Tony Karrer posts an interesting Big Question this month. Clive Shepard and Jason McDonald have already posted a couple replies; I especially like Jason's indignation over questions whose relevance is very narrow. I also like the format in which Clive answered the Big Q. So, I will rob a bit from both for my own take.
One of questions I have dealt with is: How do we get the special knowledge of top performers into training? It's a question many have had to deal with in different circumstances. My recent experience in a large, global, corporate environment shows me that, at least in very big companies, the answer to this question is likely to be a difficult thing to get a handle on. The better question should be: How do we get top performers actively involved in the training process, and put others in consistent contact with them?

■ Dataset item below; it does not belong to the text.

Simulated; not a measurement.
{"property": "formation energy and charge levels of a defect in a 2D semiconductor or insulator", "host": "monolayer MoS₂ (2H)", "formula": "MoS2", "defect": "Nb on a site of Mo", "symbol": "Nb_Mo", "series": ["Atoms on a site of Mo, in monolayer MoS₂, with what is put in changing", "Monolayers with Nb on the site of a cation, with the host changing", "Nb_Mo in monolayer MoS₂, with the biaxial strain changing"], "method": "Plane-wave PAW DFT in our DFT code, on a free-standing monolayer that repeats only in its plane, with no symmetry and no vibrations. r²SCAN+rVV10 made 54 rough relaxations in a cell of 48 sites at one k-point, from different sites, remade bonds, random moves and net spins, and from the lowest neutral shapes among 120 relaxations in the learned potential PET-MAD and in another. r²SCAN+rVV10 relaxed the lowest few at each charge in the main cell of 108 sites at Γ, and HSE06, which has no dispersion here, relaxed the lowest few of those, and each charge's shape at the next. r²SCAN+rVV10 also tried HSE06's lowest. rev-vdW-DF2 relaxed only r²SCAN+rVV10's lowest, or failing that HSE06's. Each of these three functionals has its own lattice, which is held. Forces were brought under 0.025 eV/Å. The charges from −2 to +2 were tried. The screened hybrid is a single point on HSE06's structure. It is r²SCAN with a share of exact exchange that follows the sheet's calculated screening, from 6% at short range to 100% at long range. Spin–orbit coupling is only in the values that name it, which are single points with any moment along the normal. Each listed charge's lowest state in the main cell was tested by our DFT code's search for lower electronic states. A charged cell is corrected to a lone defect by our own form of the dielectric-slab correction (after Komsa and others, Phys. Rev. X 4, 031044), with r²SCAN+rVV10's static polarisabilities and the far atoms' potentials. The large cell has 243 sites.", "lab_check_and_known_error": "This kind missed its lab check for levels, sites and ionisation energies, and passed it for the type of doping. The levels were measured by tunnelling in Mo and W dichalcogenides on substrates, while these sheets are free, and are themselves uncertain by 0.1 to 0.35 eV. With spin–orbit shifts added, HSE06's one-electron levels missed 21 measured depths by 0.30 eV on average (14% of the gap, against a mark of 10%), mostly by being shallower, and ordered 87% of clearly different pairs rightly. Its charge transition levels missed 12 by 0.29 eV (15%), the screened hybrid's by 0.27 (14%), and both ordered only 55% rightly. HSE06 had the measured type of doping in 24 of 26 cases, and the site, shape or spin in 10 of 14, some of them measured on thicker crystals, and two hosts' ionisation energies missed by 3% on average. Before doubtful measurements were set aside those were 25 of 29, 10 of 15 and, for three hosts, 6%. No formation energy was checked against a measurement. In r²SCAN+rVV10, and mostly in Mo and W dichalcogenides, a cell about twice as large moved formation energies and levels by 0.02 eV on average (under 1% of the mean energy or gap), though a shallow carrier's can move by 0.2. In that functional VASP repeated 49 formation energies to 0.02 eV on average (0.7% of their mean size), and 99 levels to under 0.01 eV (0.3% of the gap). In 59 cases from across this kind, a search with three times the starts found an HSE06 state that was over 0.1 eV lower (4% of a typical gap) at 10 of 195 charges, by up to 0.85 eV, though at none in a Mo or W dichalcogenide.", "definitions": "A defect counts as named while its guests stay near their sites and no other atom leaves its own by most of a bond. Other defects of the same atoms, such as swaps, weren't searched in full. Charge transition levels are thermodynamic, between the lowest shapes and spins found at each charge, and include the weakly screened energy of charging a sheet in vacuum. Of the band gaps, only the screened hybrid's and G₀W₀'s have that energy too, so a level just beyond another method's edge (a negative depth) can be inside a free sheet's gap. The screened hybrid's depths can be a few tenths of an eV too large, as its gap is mostly wider than G₀W₀'s and lacks spin–orbit coupling. A substrate or a dielectric would narrow the gap, and make donors and acceptors shallower. A carrier spreads over the cell if its mean weight on the outer half of the atoms is over 60% of that on all. A charge that is only such a carrier isn't counted, and a method that doesn't hold a charge has no value for its levels. A defect that is positive at mid-gap acts as a donor, and one that is negative as an acceptor, while a neutral one may still be a deep trap. There two charges are given where a level lies within 0.1 eV, and a neutral defect's spread carrier counts as given up. The screening length is 2π times the in-plane polarisability. One-electron levels are Kohn–Sham eigenvalues above that method's valence band, aligned by the far atoms with no charge correction. They're among the ten bands on either side of the last filled one, less those that spread over the cell. Without spin or spin–orbit coupling each holds two electrons. HSE06's solid reservoirs have r²SCAN+rVV10's cells, which are scaled to its own minimum unless they hold layers, chains or molecules. In a limit that is rich in one of the host's elements, the monolayer sets the other's, and no further compound is considered. A method in which the monolayer is unstable against its elements has no such limits. Heights count from the bent sheet, and nearest atoms are in Å from the defect's middle, with z along the normal. Moments are Hirshfeld's. A small v is a vacancy.", "notes": ["Nb_Mo(+1) is counted, in r²SCAN+rVV10 and the runs that start from it, with a net spin of 0 μB.", "Nb_Mo(+1) has another spin within 0.05 eV in HSE06, so its spin is undecided.", "At the charge +2, HSE06 didn't hold a further hole at the defect.", "At the charge -2, r²SCAN+rVV10 didn't hold a further electron at the defect."], "host_values": {"lattice_constants_Å": {"HSE06": [3.15], "r²SCAN+rVV10": [3.172], "rev-vdW-DF2": [3.17]}, "bonds_in_HSE06_Å": {"Mo–S": [2.39]}, "band_gap_eV": {"HSE06": 2.22, "screened hybrid": 2.75, "r²SCAN+rVV10": 1.77, "rev-vdW-DF2": 1.73, "r²SCAN+rVV10 with spin–orbit coupling": 1.73, "G₀W₀ from r²SCAN, on HSE06's structure": 2.49}, "valence_band_from_the_vacuum_eV": {"HSE06": -6.38, "screened hybrid": -6.66, "r²SCAN+rVV10": -6.16, "rev-vdW-DF2": -6.16, "r²SCAN+rVV10 with spin–orbit coupling": -6.12}, "static_screening_length_in_r²SCAN+rVV10_Å": 42.2, "formation_energy_eV_per_formula_unit": {"HSE06": -2.92, "r²SCAN+rVV10": -2.78, "rev-vdW-DF2": -2.68}}, "formation_energy_when_neutral_eV": {"from bcc Nb and bcc Mo": {"HSE06": -0.33, "r²SCAN+rVV10": -0.38, "rev-vdW-DF2": -0.22, "r²SCAN+rVV10 in the large cell": -0.4}, "on the two limits": "They are lower bounds, since a guest's own compounds with the host's elements may form first, which can raise them by several eV.", "Mo-rich, with Nb from bcc Nb": {"HSE06": -0.33, "r²SCAN+rVV10": -0.38, "rev-vdW-DF2": -0.22}, "S-rich, with Nb from bcc Nb": {"HSE06": -3.25, "r²SCAN+rVV10": -3.16, "rev-vdW-DF2": -2.89}}, "charge_with_the_Fermi_level_at_mid_gap": {"HSE06": "-1", "screened hybrid": "-1", "r²SCAN+rVV10": "-1", "rev-vdW-DF2": "-1"}, "charges_stable_within_the_gap": {"HSE06": [0, -1], "screened hybrid": [1, 0, -1]}, "charge_transition_levels": [{"transition": "(+1/0)", "caution": "Some of these results are doubtful; see the notes after them.", "from_the_vacuum_eV": {"HSE06": -6.56, "screened hybrid": -6.53, "r²SCAN+rVV10": -6.45, "rev-vdW-DF2": -6.44, "r²SCAN+rVV10 with spin–orbit coupling": -6.44, "r²SCAN+rVV10 in the large cell": -6.44}, "above_the_valence_band_eV": {"HSE06": -0.19, "screened hybrid": 0.13, "r²SCAN+rVV10": -0.29, "rev-vdW-DF2": -0.28, "r²SCAN+rVV10 with spin–orbit coupling": -0.32, "r²SCAN+rVV10 in the large cell": -0.28}, "below_the_conduction_band_eV": {"HSE06": 2.41, "screened hybrid": 2.62, "r²SCAN+rVV10": 2.06, "rev-vdW-DF2": 2.0, "r²SCAN+rVV10 with spin–orbit coupling": 2.05, "r²SCAN+rVV10 in the large cell": 2.04}, "notes_on_the_results": {"caution": ["At the charge +1, r²SCAN+rVV10 has another shape or spin than HSE06, and rev-vdW-DF2 starts from that."]}}, {"transition": "(0/-1)", "from_the_vacuum_eV": {"HSE06": -5.72, "screened hybrid": -5.7, "r²SCAN+rVV10": -5.62, "rev-vdW-DF2": -5.67, "r²SCAN+rVV10 with spin–orbit coupling": -5.62, "r²SCAN+rVV10 in the large cell": -5.62}, "above_the_valence_band_eV": {"HSE06": 0.66, "screened hybrid": 0.96, "r²SCAN+rVV10": 0.54, "rev-vdW-DF2": 0.49, "r²SCAN+rVV10 with spin–orbit coupling": 0.5, "r²SCAN+rVV10 in the large cell": 0.54}, "below_the_conduction_band_eV": {"HSE06": 1.57, "screened hybrid": 1.8, "r²SCAN+rVV10": 1.23, "rev-vdW-DF2": 1.24, "r²SCAN+rVV10 with spin–orbit coupling": 1.23, "r²SCAN+rVV10 in the large cell": 1.22}}], "agreement_of_the_methods": "HSE06, r²SCAN+rVV10 and rev-vdW-DF2 agree on the sign of the formation energy from the elements, and span 0.16 eV, or 42% of the largest. HSE06, screened hybrid, r²SCAN+rVV10 and rev-vdW-DF2 agree on its charge at mid-gap. From the vacuum, the 4 functionals' (+1/0) levels span 0.12 eV, or 5% of HSE06's gap. From the vacuum, the 4 functionals' (0/-1) levels span 0.10 eV, or 5% of HSE06's gap.", "states": [{"charge": 1, "method": "HSE06", "net_spin_μB": 2, "structure": "One Nb lies on a site of Mo, with 6 S at 2.43 (×4) and 2.45 (×2) Å and 6 Mo at 3.14 (×2), 3.21 (×2) and 3.24 (×2) Å.", "largest_moments_μB": ["Nb 0.27", "Mo 0.24", "Mo 0.24", "Mo 0.23", "Mo 0.23"], "Bader_charges_e": ["Nb +1.75"], "one_electron_levels_in_the_gap_eV": {"HSE06": ["2.09: up, empty, 79% on Mo, 20% on S", "0.31: down, empty, 64% on Mo, 28% on S, 8% on Nb", "0.47: down, empty, 48% on Mo, 37% on S, 15% on Nb"], "r²SCAN+rVV10 with spin–orbit coupling": ["0.06 (×2): empty"]}, "charge_correction_eV": 0.73, "nearest_atoms": ["Nb 0.00 0.00 0.00", "S 0.00 1.91 -1.54", "S 0.00 1.91 1.54", "S 1.63 -0.90 1.56", "S 1.63 -0.90 -1.56", "S -1.63 -0.90 1.56", "S -1.63 -0.90 -1.56", "Mo -1.58 -2.72 0.00", "Mo 1.58 -2.72 0.00", "Mo -1.58 2.82 0.00", "Mo 3.21 0.01 0.00", "Mo 1.58 2.82 0.00", "Mo -3.21 0.01 0.00"], "next_states_found": [{"higher_by_eV": {"HSE06": 0.03}, "net_spin_μB": 0, "structure": "One Nb lies on a site of Mo, with 6 S at 2.43 (×4) and 2.45 (×2) Å and 6 Mo at 3.14 (×2), 3.21 (×2) and 3.24 (×2) Å. Its moments are opposed (a broken-symmetry state), so this isn't a true gap between multiplets."}]}, {"charge": 0, "method": "HSE06", "net_spin_μB": 1, "structure": "One Nb lies 0.05 Å sideways from a site of Mo, with 6 S at 2.41 (×2) and 2.45 (×4) Å and 6 Mo at 3.14 (×2), 3.17 (×2) and 3.24 (×2) Å.", "largest_moments_μB": ["Mo 0.27", "Mo 0.27", "Nb 0.16"], "Bader_charges_e": ["Nb +1.73"], "one_electron_levels_in_the_gap_eV": {"HSE06": ["0.54: down, empty, 52% on Mo, 35% on S, 13% on Nb"], "r²SCAN+rVV10 with spin–orbit coupling": ["0.15: empty"]}, "nearest_atoms": ["Nb 0.00 0.00 0.00", "S 1.59 -0.92 1.57", "S 1.59 -0.92 -1.57", "S -0.04 1.89 1.55", "S -0.04 1.89 -1.55", "S -1.66 -0.91 1.55", "S -1.66 -0.91 -1.55", "Mo 1.55 -2.73 0.00", "Mo 3.14 0.03 0.00", "Mo 1.55 2.77 0.00", "Mo -1.63 -2.73 0.00", "Mo -1.62 2.81 0.00", "Mo -3.24 -0.01 0.00"]}, {"charge": -1, "method": "HSE06", "net_spin_μB": 0, "structure": "One Nb lies on a site of Mo, with 6 S at 2.43 Å and 6 Mo at 3.17 Å.", "Bader_charges_e": ["Nb +1.71"], "one_electron_levels_in_the_gap_eV": {"HSE06": ["0.12 (×2): filled, 59% on Mo, 34% on S, 8% on Nb"], "r²SCAN+rVV10 with spin–orbit coupling": ["0.14 (×2): filled"]}, "charge_correction_eV": 0.77, "nearest_atoms": ["Nb 0.00 0.00 0.00", "S -1.61 -0.93 1.57", "S 0.00 1.86 1.57", "S 0.00 1.86 -1.57", "S 1.61 -0.93 1.57", "S 1.61 -0.93 -1.57", "S -1.61 -0.93 -1.57", "Mo -1.58 2.75 0.00", "Mo 1.59 -2.75 0.00", "Mo 1.58 2.75 0.00", "Mo -3.17 0.00 0.00", "Mo -1.59 -2.75 0.00", "Mo 3.17 0.00 0.00"]}], "run_times": ["r²SCAN+rVV10 single point in our DFT code (48 atoms): 16 s on 4 vCPUs (AMD EPYC).", "r²SCAN+rVV10 rough relaxations of the search, up to eight in turn, in our DFT code, 14 runs (48 atoms): 31 to 1,254 s each on 4 vCPUs (AMD EPYC).", "relaxations with a learned potential, and not DFT (48 atoms): 12 s on one shared H100.", "relaxations with the learned potential PET-MAD, and not DFT (48 atoms): 211 s on 16 vCPUs (AMD EPYC).", "r²SCAN+rVV10 single point in our DFT code, 5 runs (108 atoms): 25 to 47 s each on 16 vCPUs (AMD EPYC).", "r²SCAN+rVV10 relaxation in our DFT code, 6 runs (108 atoms): 36 to 133 s each on 16 vCPUs (AMD EPYC, Intel Xeon).", "HSE06 single point in our DFT code (108 atoms): 13 s on one H200.", "HSE06 relaxation in our DFT code (108 atoms): 17 s on one H100.", "HSE06 relaxation in our DFT code, 4 runs (108 atoms): 14 to 21 s each on one H200.", "HSE06 relaxation in our DFT code (108 atoms): 400 s on 16 vCPUs (Intel Xeon).", "HSE06 search for a lower electronic state in our DFT code, 3 runs (108 atoms): 32 to 42 s each on one H200.", "r²SCAN+rVV10 search for a lower electronic state in our DFT code, 3 runs (108 atoms): 128 to 234 s each on 16 vCPUs (AMD EPYC).", "screened hybrid single point in our DFT code (108 atoms): 22 s on one H200.", "screened hybrid single point with a search for a lower electronic state in our DFT code, 3 runs (108 atoms): 29 to 81 s each on one H200.", "rev-vdW-DF2 single point in our DFT code (108 atoms): 21 s on 16 vCPUs (AMD EPYC).", "rev-vdW-DF2 relaxation with a search for a lower electronic state in our DFT code, 3 runs (108 atoms): 44 to 228 s each on 16 vCPUs (AMD EPYC).", "r²SCAN+rVV10 spin–orbit single point in our DFT code (108 atoms): 10 s on one H200.", "r²SCAN+rVV10 spin–orbit single point with a search for a lower electronic state in our DFT code, 2 runs (108 atoms): 18 to 29 s each on one H200.", "r²SCAN+rVV10 single point in our DFT code (243 atoms): 14 s on one H200.", "r²SCAN+rVV10 relaxation in our DFT code (243 atoms): 17 s on one H100.", "r²SCAN+rVV10 relaxation in our DFT code, 2 runs (243 atoms): 14 to 27 s each on one H200.", "r²SCAN+rVV10 spin–orbit single point with a search for a lower electronic state in our DFT code (108 atoms): 19 s on one H100."]}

Which gets to another evolving discussion, that being the question of the shift from pure teaching on the part of instructors to a facilitation model. And in an age that is moving toward knowledge management more and more - another trend I've been a part of recently - top performers are increasingly going to have to take an active role. This means the instructional designer or performance technologist is now in the role of facilitating a solution rather than simply creating and implementing. The top performers must also facilitate to a degree, but also curate their focus area. Tony Karrer has had many posts of late on the increasing trend driving curation, and I think that is also becoming true of the workplace. As knowledge management systems grow, content experts need to monitor and evolve their own content. What they contribute regularly will potentially form a significant part of their responsibilities going forward.
The question or whether or not training departments need to show value is most certainly dead. And buried. The new question is only how they do so. This new reality has also begun to have us reconsider questions about what we measure in the wake of training. Kirkpatrick answered that question many years ago, but recent trends may have us reassessing the value of measures such as those covered by his Level 1. Kirkpatrick's Level 2 may also be changing, especially considering the just-in-time nature of many training systems like EPSS, and the continuing move away from centralized, formalized training in the workplace. Level 3, Level 4, and Phillips' Level 5 are becoming the new epicenter due to their focus on real numbers. Focus is moving more toward the complex end of the assessment scale, where there is more tangibility of results. Intangible factors are still important, but in tough economic times its the numbers that steal the show for management.
So the question is, do old questions go extinct, or does discussion and practice in professional circles evolve them? Certainly technology has changed the questions, and in some cases introduced an answer nobody could have anticipated. For example, who a decade ago thought the blogging model could work in corporate environments for passing information to or interacting with employees? Many of the solutions have changed the question (evolution); however, will the original question ever be relevant again? That implies some level of extinction. I like to think of the process as an evolution more than one of extinction, but the answer is probably, both.